As the Supreme Commander of the Allied Expeditionary Force in Europe, Eisenhower experienced the realities of the Second World War firsthand. He interacted with the Soviet side directly. Eisenhower even became friends with the Soviet Marshal Georgy Zhukov. As a result, despite ideological differences, Eisenhower had a realistic perception of American and Soviet capabilities and the dangers of brinkmanship during the Cold War.

Eisenhower was also pragmatic in the financial sense and was concerned with the growing defense budget. He was also critical of the consequent power that the military industrial complex may acquire over the United States. At the same time, Eisenhower was not immune to ideological messianism. For example, his campaign promise was to “free the enslaved nations of the world” (127) in reference to Communist and socialist countries in the Soviet sphere of influence. In the case of a small Cuba, Eisenhower applied the Monroe Doctrine and sought to overthrow that country’s new Communist leader, Fidel Castro. Similarly, China did not develop nuclear weapons until the mid-1960s. As a result, Eisenhower was emboldened to threaten it in the context of the Korean War. The Soviet Union, a nuclear-armed superpower required a different approach. The American-Soviet relationship was relatively cooperative.

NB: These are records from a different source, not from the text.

Calculated properties

Q: What does PBEsol+DMFT give for trigonal SrMnSO₆ (No. 149)?
A: The largest long-lived d-shell local moment in the paramagnetic state is 2.963 μ_B and the largest unscreened (instantaneous) d-shell local moment is 3.165 μ_B.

Simulation summary

BeO(11-20)/LiF(100) heterojunction / r2SCAN+rVV10 with HSE06 band edges / VBM of BeO relative to LiF 1.78 eV / CBM of BeO relative to LiF -0.472 eV
BeO(10-10)/CsO(011) heterojunction / r2SCAN+rVV10 with HSE06 band edges / VBM of BeO relative to CsO -5.50 eV / CBM of BeO relative to CsO 0.867 eV
Li2Se(111) on top of MgI2(0001) / r2SCAN+rVV10 / ideal work of separation 0.231 J m-2 / minimum distance across the interface d_min 2.98 Å / interface dipole Δ 0.292 eV
BeAl2O4(101) on top of MgSiN2(010) / r2SCAN+rVV10 / ideal work of separation 2.27 J m-2 / minimum distance across the interface d_min 1.68 Å / interface dipole Δ -0.173 eV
When the rubidium arsenide Rb3As (space group P63/m) is calculated with DFT-r2SCAN, the net spin moment is 0.00 μ_B/atom. We ran DFT-r2SCAN on ordered SrHf0.5Zr0.5O3 (space group I4/m) and found that its net spin moment is 0.00 μ_B/atom. When GdCl2 (space group R3m) is calculated with HSE06+D3, the net spin moment is 2.67 μ_B/atom. When Li3Pr2Mg5Bi6 (space group R3m) is calculated with DFT-r2SCAN (remark: 4f moments left out), the net spin moment is 0.00 μ_B/atom.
Calculated properties

compound & space group & case & method & remark & result \\
\hline
bare Co(0001) & - & surface Co atom (bonded to 9 Co, and to Cl and Mo of the adsorbate; 0.3 Å above the adsorbate-free surface's top heavy atom) beside the adsorbed product of the step MoO2Cl* → MoO2* + Cl* (earlier: MoO2Cl2 dissociates at its bond to Cl), coverage 1.19 per nm² & r2SCAN ΔSCF on r2SCAN+rVV10 geometries & its lab check passed, but had no case like this; the product may have lower forms; about the mean of a spin-split line & ΔBE(Co 2p3/2) vs. the substrate peak -0.13 eV; ΔBE_initial(Co 2p3/2) vs. substrate peak -0.11 eV; final-state component of the Co 2p3/2 CLS (referenced to the substrate line) -0.02 eV \\
gas-phase ligand-exchange TS for SiCl(CH$_{3}$)$_{3}$ + BH$_{3}$ → SiHCl(CH$_{3}$)$_{2}$ + BH$_{2}$CH$_{3}$ & - & singlet-state reaction & ωB97X-D3(BJ) & - & B-C distance (forming bond) 1.68 Å; Mayer bond order between the bond-forming B and C atoms 0.85 \\
H–Si(111) (one H on each surface Si) & - & ordered monolayer of the alkene C14H12 (Si-H* + R-CH=CH2 → Si-CH2CH2R*, R = biphenyl-4-yl), grafting density 3.91 molecules/nm², 2 per simulation cell & optB88-vdW on rev-vdW-DF2 geometries & not checked against measurements & energy of reaction per attached molecule starting from the unfunctionalised substrate and the gas (negative if downhill) -2.29 eV \\
alpha-quartz silicon dioxide & - & phosphorus-on-silicon substitution paired with a gallium-on-silicon substitution, charge 0, atom: Ga with 4 O at 1.78 to 1.90 Å, part of the defect & r2SCAN ΔSCF & such values missed their lab check, which had only other elements & Ga 2p core-level binding energy shift relative to substitutional Ga on the Si site in charge state -1 1.35 eV; initial-state contribution to the Ga 2p core-level shift relative to substitutional Ga on the Si site in charge state -1 1.34 eV; core-hole screening contribution to the Ga 2p binding-energy shift with respect to substitutional Ga_Si with charge -1 0.01 eV \\
the gas-phase dissociative electron attachment e⁻ + AlH2F → AlHF⁻ + H & - & - & r2SCAN-D4//ωB97X-D3(BJ) & not checked against measurements & 0 K thermochemical threshold energy 2.26 eV \\
isolated As⁰–In⁰ atom pair & - & positive sign corresponds to δ+ on In, lowest electronic state obtained & scalar-relativistic r2SCAN & - & permanent dipole moment (PDM) at R = 2.2 Å 1.86 D; permanent dipole moment (PDM) at R = 2.4 Å 2.33 D \\
Ru$_{2}$Si & Pnma & migration of a lattice Si atom into a neighboring V_Si site, 3.47 Å hop along (-0.5, 0, -0.3) in fractional coordinates & RPBE + a wind-force scattering model & the same calculation in r2SCAN missed its lab check; its sign is often wrong in transition metals & wind effective valence times resistivity, K, with the current parallel to the atomic jump (negative sign for a wind force along the electron flow) 136 μΩ·cm \\
Cl-loss channel forming GaCl(OH)⁻ in DEA to gaseous GaCl$_{2}$(OH) & - & - & r2SCAN-D4//ωB97X-D3(BJ) & not checked against measurements & 0 K thermochemical threshold energy 1.59 eV \\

The subject of Cuba is another relevant theme. The United States policy makers deemed it acceptable to overthrow governments that they considered unfriendly. Earlier, in 1953, the Eisenhower administration—through the work of the CIA—overthrew the democratically-elected government of Iran and reinstalled the Shah. The goal of this regime change was a friendly regime supportive of foreign oil interests. This American modus operandi of supporting unsavory individuals and groups in foreign countries later backfired, such as the Reagan-era Iran-Contra Affair.